Activity
When a line of the entries contains "measured", please list that line.

Extracted data

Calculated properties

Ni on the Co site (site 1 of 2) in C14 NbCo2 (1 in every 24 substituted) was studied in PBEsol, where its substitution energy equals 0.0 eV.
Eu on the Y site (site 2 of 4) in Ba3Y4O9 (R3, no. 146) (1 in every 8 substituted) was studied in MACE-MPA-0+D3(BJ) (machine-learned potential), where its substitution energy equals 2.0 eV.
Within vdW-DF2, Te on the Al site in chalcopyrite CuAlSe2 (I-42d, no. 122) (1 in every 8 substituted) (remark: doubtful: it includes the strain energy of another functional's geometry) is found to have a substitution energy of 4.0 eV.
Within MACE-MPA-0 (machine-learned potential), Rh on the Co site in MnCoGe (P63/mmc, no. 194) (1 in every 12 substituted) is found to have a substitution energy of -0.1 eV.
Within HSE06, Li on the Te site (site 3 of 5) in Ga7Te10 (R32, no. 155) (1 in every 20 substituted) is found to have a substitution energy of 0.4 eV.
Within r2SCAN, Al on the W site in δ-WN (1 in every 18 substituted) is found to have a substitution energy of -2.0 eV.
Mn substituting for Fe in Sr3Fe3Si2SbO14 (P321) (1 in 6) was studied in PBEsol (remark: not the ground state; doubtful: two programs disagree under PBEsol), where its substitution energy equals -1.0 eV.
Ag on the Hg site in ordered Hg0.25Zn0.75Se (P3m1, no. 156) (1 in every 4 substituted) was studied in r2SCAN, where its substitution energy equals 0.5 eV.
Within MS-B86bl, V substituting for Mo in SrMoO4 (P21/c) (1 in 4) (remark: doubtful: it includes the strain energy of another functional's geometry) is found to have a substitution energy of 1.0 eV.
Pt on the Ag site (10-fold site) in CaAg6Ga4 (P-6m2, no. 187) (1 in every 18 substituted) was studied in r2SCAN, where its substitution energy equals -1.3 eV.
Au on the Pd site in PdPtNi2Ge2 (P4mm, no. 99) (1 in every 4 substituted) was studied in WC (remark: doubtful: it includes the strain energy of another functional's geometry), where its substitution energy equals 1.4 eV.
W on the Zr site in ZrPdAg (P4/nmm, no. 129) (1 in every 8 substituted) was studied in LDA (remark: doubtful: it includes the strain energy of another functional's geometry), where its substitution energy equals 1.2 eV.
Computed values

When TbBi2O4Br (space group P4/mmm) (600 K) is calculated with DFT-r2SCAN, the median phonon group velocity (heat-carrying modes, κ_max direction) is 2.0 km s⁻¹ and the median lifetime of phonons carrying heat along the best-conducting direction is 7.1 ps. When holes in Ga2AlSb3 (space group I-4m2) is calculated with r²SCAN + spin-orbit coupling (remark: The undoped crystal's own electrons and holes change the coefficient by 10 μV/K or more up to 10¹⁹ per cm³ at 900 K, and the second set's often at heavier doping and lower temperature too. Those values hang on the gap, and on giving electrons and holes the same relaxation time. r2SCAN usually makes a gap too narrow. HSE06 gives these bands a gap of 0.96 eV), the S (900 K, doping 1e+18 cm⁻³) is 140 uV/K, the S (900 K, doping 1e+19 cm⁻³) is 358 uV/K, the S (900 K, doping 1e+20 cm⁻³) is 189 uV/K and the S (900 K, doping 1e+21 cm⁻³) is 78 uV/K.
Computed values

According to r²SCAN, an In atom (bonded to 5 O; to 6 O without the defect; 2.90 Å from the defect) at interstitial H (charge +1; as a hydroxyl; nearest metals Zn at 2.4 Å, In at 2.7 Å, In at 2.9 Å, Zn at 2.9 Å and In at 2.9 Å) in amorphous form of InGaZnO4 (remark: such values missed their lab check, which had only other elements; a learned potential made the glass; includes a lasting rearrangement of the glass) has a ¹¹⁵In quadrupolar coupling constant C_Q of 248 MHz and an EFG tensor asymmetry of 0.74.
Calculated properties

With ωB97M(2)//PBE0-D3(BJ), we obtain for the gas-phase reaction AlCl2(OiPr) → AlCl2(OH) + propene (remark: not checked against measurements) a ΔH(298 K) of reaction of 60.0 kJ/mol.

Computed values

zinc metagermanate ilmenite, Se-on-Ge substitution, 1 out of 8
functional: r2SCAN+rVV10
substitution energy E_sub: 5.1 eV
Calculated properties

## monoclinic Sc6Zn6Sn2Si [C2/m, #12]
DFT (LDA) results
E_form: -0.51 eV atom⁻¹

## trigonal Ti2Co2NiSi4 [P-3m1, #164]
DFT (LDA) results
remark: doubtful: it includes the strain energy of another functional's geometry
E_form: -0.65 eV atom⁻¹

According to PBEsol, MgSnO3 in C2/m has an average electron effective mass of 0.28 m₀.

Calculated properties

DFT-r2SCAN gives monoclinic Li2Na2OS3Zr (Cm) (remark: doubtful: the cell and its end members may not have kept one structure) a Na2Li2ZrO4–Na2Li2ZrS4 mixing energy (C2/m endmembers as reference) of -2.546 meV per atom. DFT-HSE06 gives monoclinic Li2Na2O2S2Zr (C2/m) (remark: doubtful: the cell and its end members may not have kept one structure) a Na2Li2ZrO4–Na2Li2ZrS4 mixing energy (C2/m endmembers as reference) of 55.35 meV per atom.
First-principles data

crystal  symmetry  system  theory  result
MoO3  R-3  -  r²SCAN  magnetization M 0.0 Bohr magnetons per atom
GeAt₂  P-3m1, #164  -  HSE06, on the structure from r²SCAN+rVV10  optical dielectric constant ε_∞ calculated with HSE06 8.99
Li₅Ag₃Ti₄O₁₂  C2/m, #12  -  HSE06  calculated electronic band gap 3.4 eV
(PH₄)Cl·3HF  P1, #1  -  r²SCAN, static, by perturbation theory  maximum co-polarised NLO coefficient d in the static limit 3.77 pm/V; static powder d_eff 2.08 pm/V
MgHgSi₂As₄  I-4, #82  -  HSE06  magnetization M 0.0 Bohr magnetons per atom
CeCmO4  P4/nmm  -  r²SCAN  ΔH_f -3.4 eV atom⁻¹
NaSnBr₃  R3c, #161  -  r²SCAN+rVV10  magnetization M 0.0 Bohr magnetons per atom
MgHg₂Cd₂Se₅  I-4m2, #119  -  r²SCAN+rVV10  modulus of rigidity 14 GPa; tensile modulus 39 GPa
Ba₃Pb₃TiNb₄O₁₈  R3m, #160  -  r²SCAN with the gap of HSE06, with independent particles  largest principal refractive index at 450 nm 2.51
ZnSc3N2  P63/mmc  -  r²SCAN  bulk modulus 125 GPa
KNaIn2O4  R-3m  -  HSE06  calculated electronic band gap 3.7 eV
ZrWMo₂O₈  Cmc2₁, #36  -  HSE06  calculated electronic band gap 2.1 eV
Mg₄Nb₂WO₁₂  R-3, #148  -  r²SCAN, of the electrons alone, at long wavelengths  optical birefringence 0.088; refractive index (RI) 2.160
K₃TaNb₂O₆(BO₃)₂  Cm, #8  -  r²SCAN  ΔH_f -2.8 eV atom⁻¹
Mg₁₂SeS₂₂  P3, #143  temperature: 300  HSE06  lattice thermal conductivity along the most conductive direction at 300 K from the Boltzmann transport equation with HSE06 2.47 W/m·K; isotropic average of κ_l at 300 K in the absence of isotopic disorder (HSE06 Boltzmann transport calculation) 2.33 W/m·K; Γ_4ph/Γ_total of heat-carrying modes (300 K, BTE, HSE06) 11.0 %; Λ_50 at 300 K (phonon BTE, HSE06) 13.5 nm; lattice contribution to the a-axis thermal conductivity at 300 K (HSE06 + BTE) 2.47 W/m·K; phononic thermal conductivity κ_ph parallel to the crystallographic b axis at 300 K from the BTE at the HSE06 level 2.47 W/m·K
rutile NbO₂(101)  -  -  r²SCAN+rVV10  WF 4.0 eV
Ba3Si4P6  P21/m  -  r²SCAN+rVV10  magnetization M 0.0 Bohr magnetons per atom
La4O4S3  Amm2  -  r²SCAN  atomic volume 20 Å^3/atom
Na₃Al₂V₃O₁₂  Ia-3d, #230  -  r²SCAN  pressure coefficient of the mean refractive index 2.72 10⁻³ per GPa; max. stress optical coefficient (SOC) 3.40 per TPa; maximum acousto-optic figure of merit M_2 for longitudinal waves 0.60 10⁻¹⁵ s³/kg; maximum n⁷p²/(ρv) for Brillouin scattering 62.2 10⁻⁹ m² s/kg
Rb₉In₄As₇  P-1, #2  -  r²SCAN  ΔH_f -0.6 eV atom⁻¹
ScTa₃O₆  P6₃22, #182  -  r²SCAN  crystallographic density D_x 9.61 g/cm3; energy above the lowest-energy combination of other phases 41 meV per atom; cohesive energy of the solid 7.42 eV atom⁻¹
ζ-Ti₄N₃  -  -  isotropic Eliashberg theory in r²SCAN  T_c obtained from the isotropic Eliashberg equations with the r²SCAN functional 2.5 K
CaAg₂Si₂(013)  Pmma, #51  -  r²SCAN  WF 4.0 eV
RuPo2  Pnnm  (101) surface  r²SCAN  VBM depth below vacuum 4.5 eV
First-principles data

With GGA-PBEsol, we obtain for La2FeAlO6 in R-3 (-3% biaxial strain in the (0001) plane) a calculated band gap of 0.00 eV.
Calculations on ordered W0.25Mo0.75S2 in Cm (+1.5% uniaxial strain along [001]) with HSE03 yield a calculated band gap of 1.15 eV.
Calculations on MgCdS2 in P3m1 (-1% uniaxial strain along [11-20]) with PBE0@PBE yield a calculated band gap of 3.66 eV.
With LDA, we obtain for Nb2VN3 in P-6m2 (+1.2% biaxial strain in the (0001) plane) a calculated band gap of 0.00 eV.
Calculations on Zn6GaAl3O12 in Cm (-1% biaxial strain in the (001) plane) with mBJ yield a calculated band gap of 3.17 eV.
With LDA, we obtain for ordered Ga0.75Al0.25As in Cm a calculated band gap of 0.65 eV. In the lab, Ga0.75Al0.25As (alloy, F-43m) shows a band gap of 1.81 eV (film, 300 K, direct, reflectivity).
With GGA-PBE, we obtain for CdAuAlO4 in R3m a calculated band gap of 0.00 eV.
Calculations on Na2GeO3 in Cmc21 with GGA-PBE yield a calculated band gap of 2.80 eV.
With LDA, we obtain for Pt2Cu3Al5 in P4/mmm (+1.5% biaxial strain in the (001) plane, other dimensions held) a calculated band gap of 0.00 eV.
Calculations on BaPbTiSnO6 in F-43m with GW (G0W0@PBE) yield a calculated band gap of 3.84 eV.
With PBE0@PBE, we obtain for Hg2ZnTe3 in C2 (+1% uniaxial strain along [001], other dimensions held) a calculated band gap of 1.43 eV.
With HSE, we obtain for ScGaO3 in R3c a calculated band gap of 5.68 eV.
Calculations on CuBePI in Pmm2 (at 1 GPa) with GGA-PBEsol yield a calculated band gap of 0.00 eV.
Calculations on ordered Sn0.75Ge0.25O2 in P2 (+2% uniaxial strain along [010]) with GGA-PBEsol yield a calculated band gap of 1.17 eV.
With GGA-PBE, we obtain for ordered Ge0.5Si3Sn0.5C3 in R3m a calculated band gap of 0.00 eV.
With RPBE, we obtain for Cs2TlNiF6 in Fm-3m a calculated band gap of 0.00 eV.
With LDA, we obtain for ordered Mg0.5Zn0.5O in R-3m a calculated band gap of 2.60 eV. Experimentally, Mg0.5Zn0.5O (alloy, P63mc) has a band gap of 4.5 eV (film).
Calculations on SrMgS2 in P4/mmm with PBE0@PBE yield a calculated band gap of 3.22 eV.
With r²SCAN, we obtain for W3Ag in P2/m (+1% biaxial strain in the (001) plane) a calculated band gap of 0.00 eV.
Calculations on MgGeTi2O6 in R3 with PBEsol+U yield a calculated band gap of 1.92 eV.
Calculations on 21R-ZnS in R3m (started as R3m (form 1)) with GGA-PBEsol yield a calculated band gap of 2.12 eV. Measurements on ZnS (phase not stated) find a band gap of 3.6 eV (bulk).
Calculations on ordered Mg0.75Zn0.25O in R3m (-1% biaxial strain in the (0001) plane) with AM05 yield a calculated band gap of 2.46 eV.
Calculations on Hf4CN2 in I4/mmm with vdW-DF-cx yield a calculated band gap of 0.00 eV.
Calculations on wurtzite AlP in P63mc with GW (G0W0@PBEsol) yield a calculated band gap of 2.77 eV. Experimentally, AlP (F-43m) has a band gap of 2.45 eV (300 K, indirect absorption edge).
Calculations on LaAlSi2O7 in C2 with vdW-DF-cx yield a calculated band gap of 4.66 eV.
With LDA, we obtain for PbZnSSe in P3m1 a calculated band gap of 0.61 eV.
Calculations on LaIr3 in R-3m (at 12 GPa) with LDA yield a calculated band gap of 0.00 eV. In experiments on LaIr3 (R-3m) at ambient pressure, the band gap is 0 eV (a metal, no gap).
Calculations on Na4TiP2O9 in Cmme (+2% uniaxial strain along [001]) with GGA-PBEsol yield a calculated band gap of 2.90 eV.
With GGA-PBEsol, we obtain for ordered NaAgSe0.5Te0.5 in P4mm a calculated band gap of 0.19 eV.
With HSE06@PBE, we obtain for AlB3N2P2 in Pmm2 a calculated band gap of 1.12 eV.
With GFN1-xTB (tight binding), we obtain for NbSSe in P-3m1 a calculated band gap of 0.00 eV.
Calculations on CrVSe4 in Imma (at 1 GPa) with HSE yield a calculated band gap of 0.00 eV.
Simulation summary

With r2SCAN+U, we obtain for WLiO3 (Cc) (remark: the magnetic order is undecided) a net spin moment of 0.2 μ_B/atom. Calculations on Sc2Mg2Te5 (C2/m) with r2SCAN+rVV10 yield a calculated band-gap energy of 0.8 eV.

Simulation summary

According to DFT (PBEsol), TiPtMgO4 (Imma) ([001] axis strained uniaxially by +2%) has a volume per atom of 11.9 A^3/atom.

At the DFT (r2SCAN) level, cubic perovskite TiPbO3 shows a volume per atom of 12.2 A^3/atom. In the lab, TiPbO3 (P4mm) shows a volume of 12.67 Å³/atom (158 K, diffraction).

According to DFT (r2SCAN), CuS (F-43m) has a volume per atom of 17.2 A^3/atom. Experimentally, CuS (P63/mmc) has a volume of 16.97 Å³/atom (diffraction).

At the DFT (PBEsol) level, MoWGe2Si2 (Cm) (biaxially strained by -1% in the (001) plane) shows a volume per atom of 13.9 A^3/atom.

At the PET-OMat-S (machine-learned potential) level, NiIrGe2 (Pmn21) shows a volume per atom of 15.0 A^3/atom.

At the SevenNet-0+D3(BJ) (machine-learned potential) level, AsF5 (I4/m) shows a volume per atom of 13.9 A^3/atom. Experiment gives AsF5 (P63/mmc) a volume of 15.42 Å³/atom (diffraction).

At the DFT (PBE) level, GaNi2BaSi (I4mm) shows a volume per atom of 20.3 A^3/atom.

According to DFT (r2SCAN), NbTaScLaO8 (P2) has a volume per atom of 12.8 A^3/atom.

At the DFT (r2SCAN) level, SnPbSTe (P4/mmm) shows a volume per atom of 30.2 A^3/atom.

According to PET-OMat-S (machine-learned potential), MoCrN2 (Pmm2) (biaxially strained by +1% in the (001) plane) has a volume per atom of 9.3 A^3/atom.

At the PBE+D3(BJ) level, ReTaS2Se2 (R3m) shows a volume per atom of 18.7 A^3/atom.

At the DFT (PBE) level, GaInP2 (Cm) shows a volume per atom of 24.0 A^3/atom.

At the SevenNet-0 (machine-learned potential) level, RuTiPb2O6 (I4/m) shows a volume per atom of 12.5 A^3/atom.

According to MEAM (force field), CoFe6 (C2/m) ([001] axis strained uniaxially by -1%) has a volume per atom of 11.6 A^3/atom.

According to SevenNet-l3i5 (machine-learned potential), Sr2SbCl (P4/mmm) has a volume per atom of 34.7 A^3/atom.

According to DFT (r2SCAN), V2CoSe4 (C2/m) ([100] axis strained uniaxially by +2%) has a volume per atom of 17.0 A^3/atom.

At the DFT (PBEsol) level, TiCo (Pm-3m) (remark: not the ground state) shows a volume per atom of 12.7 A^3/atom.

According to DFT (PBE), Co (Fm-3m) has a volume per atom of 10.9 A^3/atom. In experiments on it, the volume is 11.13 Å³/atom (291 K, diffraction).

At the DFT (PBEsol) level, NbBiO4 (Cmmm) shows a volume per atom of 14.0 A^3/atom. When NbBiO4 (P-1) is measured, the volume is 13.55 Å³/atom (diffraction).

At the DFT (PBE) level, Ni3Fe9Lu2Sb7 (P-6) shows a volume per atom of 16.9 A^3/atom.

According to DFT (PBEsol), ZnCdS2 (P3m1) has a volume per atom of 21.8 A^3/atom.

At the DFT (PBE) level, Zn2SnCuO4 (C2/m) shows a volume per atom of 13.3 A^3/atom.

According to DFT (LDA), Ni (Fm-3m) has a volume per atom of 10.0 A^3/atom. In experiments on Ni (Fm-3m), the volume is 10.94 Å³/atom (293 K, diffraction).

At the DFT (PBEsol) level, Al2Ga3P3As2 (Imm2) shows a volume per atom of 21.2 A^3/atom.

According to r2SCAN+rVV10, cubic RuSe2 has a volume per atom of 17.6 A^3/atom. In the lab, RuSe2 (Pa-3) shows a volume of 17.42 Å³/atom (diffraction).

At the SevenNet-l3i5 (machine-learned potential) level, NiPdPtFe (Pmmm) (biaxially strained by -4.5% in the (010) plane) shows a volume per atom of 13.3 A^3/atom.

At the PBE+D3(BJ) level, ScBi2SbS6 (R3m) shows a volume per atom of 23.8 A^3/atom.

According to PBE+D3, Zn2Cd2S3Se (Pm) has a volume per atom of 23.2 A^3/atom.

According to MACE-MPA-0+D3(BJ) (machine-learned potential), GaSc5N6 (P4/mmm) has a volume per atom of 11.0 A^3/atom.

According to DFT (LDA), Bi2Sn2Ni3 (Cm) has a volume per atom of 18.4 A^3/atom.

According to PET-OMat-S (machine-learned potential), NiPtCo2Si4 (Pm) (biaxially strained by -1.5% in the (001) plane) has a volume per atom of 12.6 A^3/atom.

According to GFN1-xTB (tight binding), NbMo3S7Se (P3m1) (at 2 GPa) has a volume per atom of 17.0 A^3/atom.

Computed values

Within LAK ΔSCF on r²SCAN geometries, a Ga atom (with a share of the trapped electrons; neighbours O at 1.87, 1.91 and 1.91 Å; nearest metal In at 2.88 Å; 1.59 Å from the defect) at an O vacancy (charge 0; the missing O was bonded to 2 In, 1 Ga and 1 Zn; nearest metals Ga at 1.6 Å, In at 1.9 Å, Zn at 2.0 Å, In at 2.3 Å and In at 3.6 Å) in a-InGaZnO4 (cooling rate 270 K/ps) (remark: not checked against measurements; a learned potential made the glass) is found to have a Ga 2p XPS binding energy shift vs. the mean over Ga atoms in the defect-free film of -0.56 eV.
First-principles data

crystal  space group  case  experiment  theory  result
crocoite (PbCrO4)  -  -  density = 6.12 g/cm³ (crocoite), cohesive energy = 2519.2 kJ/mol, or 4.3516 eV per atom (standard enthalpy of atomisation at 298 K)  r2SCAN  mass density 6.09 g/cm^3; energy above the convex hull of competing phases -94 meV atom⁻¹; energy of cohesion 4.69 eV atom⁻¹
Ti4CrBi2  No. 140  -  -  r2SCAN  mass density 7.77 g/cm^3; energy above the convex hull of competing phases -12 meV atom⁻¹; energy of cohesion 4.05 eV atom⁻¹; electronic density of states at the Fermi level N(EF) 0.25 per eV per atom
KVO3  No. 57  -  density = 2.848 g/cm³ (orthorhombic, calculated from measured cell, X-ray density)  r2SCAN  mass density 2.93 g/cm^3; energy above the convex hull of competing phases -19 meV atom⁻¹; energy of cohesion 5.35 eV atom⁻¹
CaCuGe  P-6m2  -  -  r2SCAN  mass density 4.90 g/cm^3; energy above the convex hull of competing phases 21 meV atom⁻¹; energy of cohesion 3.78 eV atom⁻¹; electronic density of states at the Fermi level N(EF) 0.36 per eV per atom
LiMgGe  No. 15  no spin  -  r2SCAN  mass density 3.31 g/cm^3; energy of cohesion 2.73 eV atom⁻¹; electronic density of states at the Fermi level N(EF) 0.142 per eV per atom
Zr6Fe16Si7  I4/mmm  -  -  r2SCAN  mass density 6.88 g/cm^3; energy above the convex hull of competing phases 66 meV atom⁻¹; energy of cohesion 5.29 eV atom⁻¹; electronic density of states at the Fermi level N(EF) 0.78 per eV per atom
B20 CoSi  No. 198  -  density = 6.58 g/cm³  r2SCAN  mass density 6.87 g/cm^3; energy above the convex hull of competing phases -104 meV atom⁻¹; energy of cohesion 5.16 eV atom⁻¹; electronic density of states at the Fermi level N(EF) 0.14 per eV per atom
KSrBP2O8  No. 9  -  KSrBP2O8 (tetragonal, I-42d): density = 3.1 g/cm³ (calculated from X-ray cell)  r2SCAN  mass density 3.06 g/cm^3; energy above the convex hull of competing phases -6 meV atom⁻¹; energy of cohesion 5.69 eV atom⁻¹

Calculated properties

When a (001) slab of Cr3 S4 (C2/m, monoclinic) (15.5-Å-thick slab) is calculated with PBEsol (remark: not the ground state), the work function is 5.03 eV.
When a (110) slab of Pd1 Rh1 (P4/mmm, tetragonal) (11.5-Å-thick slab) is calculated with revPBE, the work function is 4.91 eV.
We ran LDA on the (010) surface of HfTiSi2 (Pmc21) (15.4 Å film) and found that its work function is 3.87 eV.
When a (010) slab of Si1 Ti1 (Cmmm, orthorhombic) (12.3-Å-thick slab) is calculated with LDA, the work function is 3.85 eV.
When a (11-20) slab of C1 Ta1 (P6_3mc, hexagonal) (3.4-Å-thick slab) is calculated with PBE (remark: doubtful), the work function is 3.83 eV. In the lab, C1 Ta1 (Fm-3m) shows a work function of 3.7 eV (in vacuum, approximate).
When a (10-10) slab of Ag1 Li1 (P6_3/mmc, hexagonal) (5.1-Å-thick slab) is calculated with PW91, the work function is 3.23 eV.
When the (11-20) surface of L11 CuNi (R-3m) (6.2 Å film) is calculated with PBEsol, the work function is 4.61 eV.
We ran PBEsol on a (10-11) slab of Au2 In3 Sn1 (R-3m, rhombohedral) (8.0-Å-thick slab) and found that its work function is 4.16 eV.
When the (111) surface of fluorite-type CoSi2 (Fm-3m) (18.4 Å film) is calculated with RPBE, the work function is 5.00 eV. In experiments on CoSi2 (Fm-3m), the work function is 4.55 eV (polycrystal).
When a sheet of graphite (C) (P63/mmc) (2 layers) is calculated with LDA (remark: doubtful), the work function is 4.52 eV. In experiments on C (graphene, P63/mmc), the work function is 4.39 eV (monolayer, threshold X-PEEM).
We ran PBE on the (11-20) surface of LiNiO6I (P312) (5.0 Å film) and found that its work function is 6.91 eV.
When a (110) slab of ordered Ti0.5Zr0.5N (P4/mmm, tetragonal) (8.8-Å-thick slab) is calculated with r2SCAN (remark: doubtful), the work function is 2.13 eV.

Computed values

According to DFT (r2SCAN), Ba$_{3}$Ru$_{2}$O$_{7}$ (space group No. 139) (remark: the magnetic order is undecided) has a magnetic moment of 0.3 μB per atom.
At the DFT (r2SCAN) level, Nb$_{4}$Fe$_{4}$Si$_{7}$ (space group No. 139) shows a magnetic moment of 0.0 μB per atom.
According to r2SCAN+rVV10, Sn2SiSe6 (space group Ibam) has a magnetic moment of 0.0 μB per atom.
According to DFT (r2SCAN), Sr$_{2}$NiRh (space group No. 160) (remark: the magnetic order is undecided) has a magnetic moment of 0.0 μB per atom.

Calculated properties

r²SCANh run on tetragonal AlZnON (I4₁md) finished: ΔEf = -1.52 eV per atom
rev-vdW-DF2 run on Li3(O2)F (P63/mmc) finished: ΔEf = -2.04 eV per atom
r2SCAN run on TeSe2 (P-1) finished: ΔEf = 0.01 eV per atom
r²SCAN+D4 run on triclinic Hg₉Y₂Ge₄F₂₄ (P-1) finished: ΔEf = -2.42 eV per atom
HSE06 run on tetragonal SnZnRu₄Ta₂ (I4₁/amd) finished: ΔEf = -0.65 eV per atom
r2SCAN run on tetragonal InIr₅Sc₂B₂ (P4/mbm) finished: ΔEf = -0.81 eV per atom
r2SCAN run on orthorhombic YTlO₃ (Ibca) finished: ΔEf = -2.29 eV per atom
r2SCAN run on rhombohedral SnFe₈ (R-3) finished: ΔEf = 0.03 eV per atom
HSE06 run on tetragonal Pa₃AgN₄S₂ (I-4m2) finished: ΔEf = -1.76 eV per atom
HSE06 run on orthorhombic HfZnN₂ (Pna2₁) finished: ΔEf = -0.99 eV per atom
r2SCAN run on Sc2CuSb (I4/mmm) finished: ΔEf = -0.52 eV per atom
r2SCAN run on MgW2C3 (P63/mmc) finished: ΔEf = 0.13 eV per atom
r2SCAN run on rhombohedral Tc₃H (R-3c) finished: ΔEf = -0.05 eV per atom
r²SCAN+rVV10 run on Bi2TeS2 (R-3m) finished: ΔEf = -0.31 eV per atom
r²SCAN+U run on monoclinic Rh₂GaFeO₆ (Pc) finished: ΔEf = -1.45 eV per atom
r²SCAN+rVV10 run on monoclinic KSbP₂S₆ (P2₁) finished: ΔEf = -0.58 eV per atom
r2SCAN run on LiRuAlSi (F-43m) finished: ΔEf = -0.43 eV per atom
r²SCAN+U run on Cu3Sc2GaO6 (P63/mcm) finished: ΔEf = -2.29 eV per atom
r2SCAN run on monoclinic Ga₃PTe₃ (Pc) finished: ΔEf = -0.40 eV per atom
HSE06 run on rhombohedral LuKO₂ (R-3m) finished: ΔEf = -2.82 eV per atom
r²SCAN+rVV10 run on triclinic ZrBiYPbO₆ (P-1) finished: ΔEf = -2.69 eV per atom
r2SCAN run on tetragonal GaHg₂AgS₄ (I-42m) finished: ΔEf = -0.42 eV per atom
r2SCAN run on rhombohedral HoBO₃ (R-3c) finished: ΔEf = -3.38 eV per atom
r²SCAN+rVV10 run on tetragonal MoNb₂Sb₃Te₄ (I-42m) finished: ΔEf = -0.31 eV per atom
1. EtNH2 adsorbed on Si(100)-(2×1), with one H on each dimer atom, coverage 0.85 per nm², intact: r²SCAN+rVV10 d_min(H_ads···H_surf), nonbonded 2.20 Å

Task output
At the DFT (PBEsol) level, NbBiO4 (Cmmm) shows a volume per atom of 14.0 A^3/atom. When NbBiO4 (P-1) is measured, the volume is 13.55 Å³/atom (diffraction).
KVO3  No. 57  -  density = 2.848 g/cm³ (orthorhombic, calculated from measured cell, X-ray density)  r2SCAN  mass density 2.93 g/cm^3; energy above the convex hull of competing phases -19 meV atom⁻¹; energy of cohesion 5.35 eV atom⁻¹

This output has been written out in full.